The task
In the thread on the intrinsic derivative of a constant vector field along a curve, what value does the homework statement ask to show that the intrinsic derivative has?

##### Supplied passage

Intrinsic derivative of constant vector field along a curve

[harmyder]

Homework Statement

Suppose that $T_i$ is the contravariant component of a vector field $\mathbf{T}$ that is constant along the trajectory $\gamma.$ Show that intrinsic derivative is $0.$

Homework Equations

$$\frac{\delta T_i}{\delta t} = \frac{dT^i}{dt}+V^j\Gamma^i_{jk}T^k$$

The Attempt at a Solution

$$\begin{align}\mathbf{T} = T^i \mathbb{Z}_i\\T^i = \frac{d\mathbf{T}}{dZ_i}\label{ti}\end{align}$$
But from $\ref{ti}$ i see that $T_i=0.$ Probably, $\ref{ti}$ is wrong.

Another attempt:)
$$\begin{align}
\mathbf{T} &= T^i \mathbb{Z}_i\\
\mathbf{T}\cdot\mathbb{Z}^i &= T^i\\
\frac{dT^i}{dt}&= \frac{d\mathbf{T}}{dt}\mathbb{Z}^i + \mathbf{T}\frac{\partial\mathbb{Z}^i}{\partial Z^j}\frac{dZ^j}{dt}\\
&=-\mathbf{T}\Gamma^i_{jk}\mathbb{Z}^k\frac{dZ^j}{dt}\\
&=-\mathbf{T}\mathbb{Z}^k\Gamma^i_{jk} V^j\\
&=-T^k\Gamma^i_{jk}V^j
\end{align}$$

OMH, looks like i have solved it while writing it here. Just need a confirmation.

 

[lippyka]

So, $$\frac{\delta T_i}{\delta t} = \frac{dT^i}{dt}+V^j\Gamma^i_{jk}T^k=-T^k\Gamma^i_{jk}V^j+V^j\Gamma^i_{jk}T^k=0$$

##########
##### Available data

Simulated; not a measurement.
{"series": "A molecule breaks one of a surface atom's bonds (the etchant: HF; the proton's relay: none; the atom's end groups: F₃; the atom's bonds to the solid: 1; the earlier steps: 1 × HF; the kind of bond: one to the solid)", "what_changes": "the surface and its site", "about": "These values are gathered from the members' own records, and the series may have further members that aren't given here. A pair of members is compared in the methods that have both. The methods disagree on it if two put it in opposite orders, each by more than any stated margin, and it's otherwise too close to tell if one is within that margin. Signs are counted likewise. A percentage is null where the mean size is within the margin. Agreement between methods doesn't show that they're right.", "quantities": [{"quantity": "the largest rise on the whole way from the reactants to the products, any desorption included, in eV", "methods_and_checks": ["Plane-wave PAW DFT on slabs in the DFT code, with no zero-point terms. A learned potential proposed the structures, r²SCAN+rVV10 converged them, and any other method is a single point on those. Where 19 saddles from the same search were set against experiments, mostly for small molecules on silicon and metals, r²SCAN+rVV10's energy from the gas was off by 0.38 eV on average (76% of their mean size), and too low in 18. Against seven measured activation energies of eliminations from silanes, halodisilanes and germanes in the gas, r²SCAN+rVV10 with zero-point terms was off by 0.18 eV on average (8%), and missed our mark on the changes between like reactions (0.28 eV off, or about 100% of their mean size). On those molecules ωB97M-V (7%) and CCSD(T) (5%) met our marks. The highest step of one atom's removal didn't predict the measured activation energies of eight whole etches of Si and SiO₂, and missed our mark. Four of those, all by halogens or their atoms, had a stage for which no path to a stable product was found, and the other four were off by 1.0 eV on average (about 80%). RPBE has no dispersion term, so can put a state that dispersion binds, as it does a large adsorbed molecule, far too high. The methods' agreement is therefore also counted without it. A value “on a cluster” is a hybrid's on the slab, corrected to the named method on a cluster that is cut from it, and so isn't independent of that hybrid's."], "members": [{"member": "amorphous SiO₂ with 4.1 OH per nm²; site 2; (*O)SiF₃; bond to *O (a back bond)", "note": "Its own record lists a doubt.", "r²SCAN+rVV10": 1.42, "CCSD(T) on a cluster": 1.6, "HSE06-D3(BJ)": 1.54, "rev-vdW-DF2": 1.39, "RPBE": 1.51, "ωB97M-V": 1.49}, {"member": "α-quartz SiO₂(0001) with 9.7 geminal silanols per nm²; site 1; (*O)SiF₃; bond to *O (a back bond)", "note": "Its own record lists a doubt.", "r²SCAN+rVV10": 1.44, "CCSD(T) on a cluster": 1.64, "HSE06-D3(BJ)": 1.52, "rev-vdW-DF2": 1.48, "RPBE": 1.71, "ωB97M-V": 1.52}], "agreement": {"margin": 0.03, "all methods but CCSD(T) on a cluster and RPBE": {"on_each_member's_sign": {"agree": 2, "disagree": 0}, "on_each_pair's_order": {"agree": 0, "disagree": 0, "too_close_to_tell": 1}}, "all methods": {"on_each_member's_sign": {"agree": 2, "disagree": 0}, "on_each_pair's_order": {"agree": 0, "disagree": 0, "too_close_to_tell": 1}}, "HSE06-D3(BJ) against r²SCAN+rVV10": {"on_each_member's_sign": {"agree": 2, "disagree": 0}, "on_each_pair's_order": {"agree": 0, "disagree": 0, "too_close_to_tell": 1}, "mean_difference": 0.1, "mean_absolute_difference_as_percent_of_the_mean_size": 7.0, "mean_absolute_difference_in_changes_between_members_as_percent_of_their_mean_size": null}, "rev-vdW-DF2 against r²SCAN+rVV10": {"on_each_member's_sign": {"agree": 2, "disagree": 0}, "on_each_pair's_order": {"agree": 0, "disagree": 0, "too_close_to_tell": 1}, "mean_difference": 0.005, "mean_absolute_difference_as_percent_of_the_mean_size": 2.4, "mean_absolute_difference_in_changes_between_members_as_percent_of_their_mean_size": null}, "ωB97M-V against r²SCAN+rVV10": {"on_each_member's_sign": {"agree": 2, "disagree": 0}, "on_each_pair's_order": {"agree": 0, "disagree": 0, "too_close_to_tell": 1}, "mean_difference": 0.075, "mean_absolute_difference_as_percent_of_the_mean_size": 5.2, "mean_absolute_difference_in_changes_between_members_as_percent_of_their_mean_size": null}, "CCSD(T) on a cluster against r²SCAN+rVV10": {"on_each_member's_sign": {"agree": 2, "disagree": 0}, "on_each_pair's_order": {"agree": 0, "disagree": 0, "too_close_to_tell": 1}, "mean_difference": 0.19, "mean_absolute_difference_as_percent_of_the_mean_size": 13.3, "mean_absolute_difference_in_changes_between_members_as_percent_of_their_mean_size": null}, "RPBE against r²SCAN+rVV10": {"on_each_member's_sign": {"agree": 2, "disagree": 0}, "on_each_pair's_order": {"agree": 0, "disagree": 0, "too_close_to_tell": 1}, "mean_difference": 0.18, "mean_absolute_difference_as_percent_of_the_mean_size": 12.6, "mean_absolute_difference_in_changes_between_members_as_percent_of_their_mean_size": null}}}, {"quantity": "the adsorption energy, in eV", "methods_and_checks": ["Plane-wave PAW DFT on slabs in the DFT code, with no zero-point terms. A learned potential proposed the structures, r²SCAN+rVV10 converged them, and any other method is a single point on those. Where 19 saddles from the same search were set against experiments, mostly for small molecules on silicon and metals, r²SCAN+rVV10's energy from the gas was off by 0.38 eV on average (76% of their mean size), and too low in 18. Against seven measured activation energies of eliminations from silanes, halodisilanes and germanes in the gas, r²SCAN+rVV10 with zero-point terms was off by 0.18 eV on average (8%), and missed our mark on the changes between like reactions (0.28 eV off, or about 100% of their mean size). On those molecules ωB97M-V (7%) and CCSD(T) (5%) met our marks. The highest step of one atom's removal didn't predict the measured activation energies of eight whole etches of Si and SiO₂, and missed our mark. Four of those, all by halogens or their atoms, had a stage for which no path to a stable product was found, and the other four were off by 1.0 eV on average (about 80%). RPBE has no dispersion term, so can put a state that dispersion binds, as it does a large adsorbed molecule, far too high. The methods' agreement is therefore also counted without it. A value “on a cluster” is a hybrid's on the slab, corrected to the named method on a cluster that is cut from it, and so isn't independent of that hybrid's."], "members": [{"member": "amorphous SiO₂ with 4.1 OH per nm²; site 2; (*O)SiF₃; bond to *O (a back bond)", "note": "Its own record lists a doubt.", "r²SCAN+rVV10": -0.77, "CCSD(T) on a cluster": -0.67, "HSE06-D3(BJ)": -0.71, "rev-vdW-DF2": -0.69, "RPBE": -0.39, "ωB97M-V": -0.68}, {"member": "α-quartz SiO₂(0001) with 9.7 geminal silanols per nm²; site 1; (*O)SiF₃; bond to *O (a back bond)", "note": "Its own record lists a doubt.", "r²SCAN+rVV10": -0.56, "CCSD(T) on a cluster": -0.44, "HSE06-D3(BJ)": -0.48, "rev-vdW-DF2": -0.49, "RPBE": -0.15, "ωB97M-V": -0.46}], "agreement": {"margin": 0.03, "all methods but CCSD(T) on a cluster and RPBE": {"on_each_member's_sign": {"agree": 2, "disagree": 0}, "on_each_pair's_order": {"agree": 1, "disagree": 0}}, "all methods": {"on_each_member's_sign": {"agree": 2, "disagree": 0}, "on_each_pair's_order": {"agree": 1, "disagree": 0}}, "HSE06-D3(BJ) against r²SCAN+rVV10": {"on_each_member's_sign": {"agree": 2, "disagree": 0}, "on_each_pair's_order": {"agree": 1, "disagree": 0}, "mean_difference": 0.07, "mean_absolute_difference_as_percent_of_the_mean_size": 10.5, "mean_absolute_difference_in_changes_between_members_as_percent_of_their_mean_size": 9.5}, "rev-vdW-DF2 against r²SCAN+rVV10": {"on_each_member's_sign": {"agree": 2, "disagree": 0}, "on_each_pair's_order": {"agree": 1, "disagree": 0}, "mean_difference": 0.075, "mean_absolute_difference_as_percent_of_the_mean_size": 11.3, "mean_absolute_difference_in_changes_between_members_as_percent_of_their_mean_size": 4.8}, "ωB97M-V against r²SCAN+rVV10": {"on_each_member's_sign": {"agree": 2, "disagree": 0}, "on_each_pair's_order": {"agree": 1, "disagree": 0}, "mean_difference": 0.095, "mean_absolute_difference_as_percent_of_the_mean_size": 14.3, "mean_absolute_difference_in_changes_between_members_as_percent_of_their_mean_size": 4.8}, "CCSD(T) on a cluster against r²SCAN+rVV10": {"on_each_member's_sign": {"agree": 2, "disagree": 0}, "on_each_pair's_order": {"agree": 1, "disagree": 0}, "mean_difference": 0.11, "mean_absolute_difference_as_percent_of_the_mean_size": 16.5, "mean_absolute_difference_in_changes_between_members_as_percent_of_their_mean_size": 9.5}, "RPBE against r²SCAN+rVV10": {"on_each_member's_sign": {"agree": 2, "disagree": 0}, "on_each_pair's_order": {"agree": 1, "disagree": 0}, "mean_difference": 0.395, "mean_absolute_difference_as_percent_of_the_mean_size": 59.4, "mean_absolute_difference_in_changes_between_members_as_percent_of_their_mean_size": 14.3}}}, {"quantity": "the reaction energy, in eV", "methods_and_checks": ["Plane-wave PAW DFT on slabs in the DFT code, with no zero-point terms. A learned potential proposed the structures, r²SCAN+rVV10 converged them, and any other method is a single point on those. Where 19 saddles from the same search were set against experiments, mostly for small molecules on silicon and metals, r²SCAN+rVV10's energy from the gas was off by 0.38 eV on average (76% of their mean size), and too low in 18. Against seven measured activation energies of eliminations from silanes, halodisilanes and germanes in the gas, r²SCAN+rVV10 with zero-point terms was off by 0.18 eV on average (8%), and missed our mark on the changes between like reactions (0.28 eV off, or about 100% of their mean size). On those molecules ωB97M-V (7%) and CCSD(T) (5%) met our marks. The highest step of one atom's removal didn't predict the measured activation energies of eight whole etches of Si and SiO₂, and missed our mark. Four of those, all by halogens or their atoms, had a stage for which no path to a stable product was found, and the other four were off by 1.0 eV on average (about 80%). RPBE has no dispersion term, so can put a state that dispersion binds, as it does a large adsorbed molecule, far too high. The methods' agreement is therefore also counted without it. A value “on a cluster” is a hybrid's on the slab, corrected to the named method on a cluster that is cut from it, and so isn't independent of that hybrid's."], "members": [{"member": "amorphous SiO₂ with 4.1 OH per nm²; site 2; (*O)SiF₃; bond to *O (a back bond)", "note": "Its own record lists a doubt. It's to the lowest product found. The path's own is -0.03 eV in r²SCAN+rVV10.", "r²SCAN+rVV10": -0.16, "HSE06-D3(BJ)": -0.12, "rev-vdW-DF2": -0.22, "RPBE": -0.53, "ωB97M-V": -0.12}, {"member": "α-quartz SiO₂(0001) with 9.7 geminal silanols per nm²; site 1; (*O)SiF₃; bond to *O (a back bond)", "note": "Its own record lists a doubt.", "r²SCAN+rVV10": -0.22, "CCSD(T) on a cluster": -0.23, "HSE06-D3(BJ)": -0.24, "rev-vdW-DF2": -0.38, "RPBE": -1.08, "ωB97M-V": -0.17}], "agreement": {"margin": 0.03, "all methods but RPBE and CCSD(T) on a cluster": {"on_each_member's_sign": {"agree": 2, "disagree": 0}, "on_each_pair's_order": {"agree": 1, "disagree": 0}}, "all methods": {"on_each_member's_sign": {"agree": 2, "disagree": 0}, "on_each_pair's_order": {"agree": 1, "disagree": 0}}, "HSE06-D3(BJ) against r²SCAN+rVV10": {"on_each_member's_sign": {"agree": 2, "disagree": 0}, "on_each_pair's_order": {"agree": 1, "disagree": 0}, "mean_difference": 0.01, "mean_absolute_difference_as_percent_of_the_mean_size": 15.8, "mean_absolute_difference_in_changes_between_members_as_percent_of_their_mean_size": 100.0}, "rev-vdW-DF2 against r²SCAN+rVV10": {"on_each_member's_sign": {"agree": 2, "disagree": 0}, "on_each_pair's_order": {"agree": 1, "disagree": 0}, "mean_difference": -0.11, "mean_absolute_difference_as_percent_of_the_mean_size": 57.9, "mean_absolute_difference_in_changes_between_members_as_percent_of_their_mean_size": 166.7}, "ωB97M-V against r²SCAN+rVV10": {"on_each_member's_sign": {"agree": 2, "disagree": 0}, "on_each_pair's_order": {"agree": 1, "disagree": 0}, "mean_difference": 0.045, "mean_absolute_difference_as_percent_of_the_mean_size": 23.7, "mean_absolute_difference_in_changes_between_members_as_percent_of_their_mean_size": 16.7}, "RPBE against r²SCAN+rVV10": {"on_each_member's_sign": {"agree": 2, "disagree": 0}, "on_each_pair's_order": {"agree": 1, "disagree": 0}, "mean_difference": -0.615, "mean_absolute_difference_as_percent_of_the_mean_size": 323.7, "mean_absolute_difference_in_changes_between_members_as_percent_of_their_mean_size": 816.7}}}]}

##########

Result of the task
0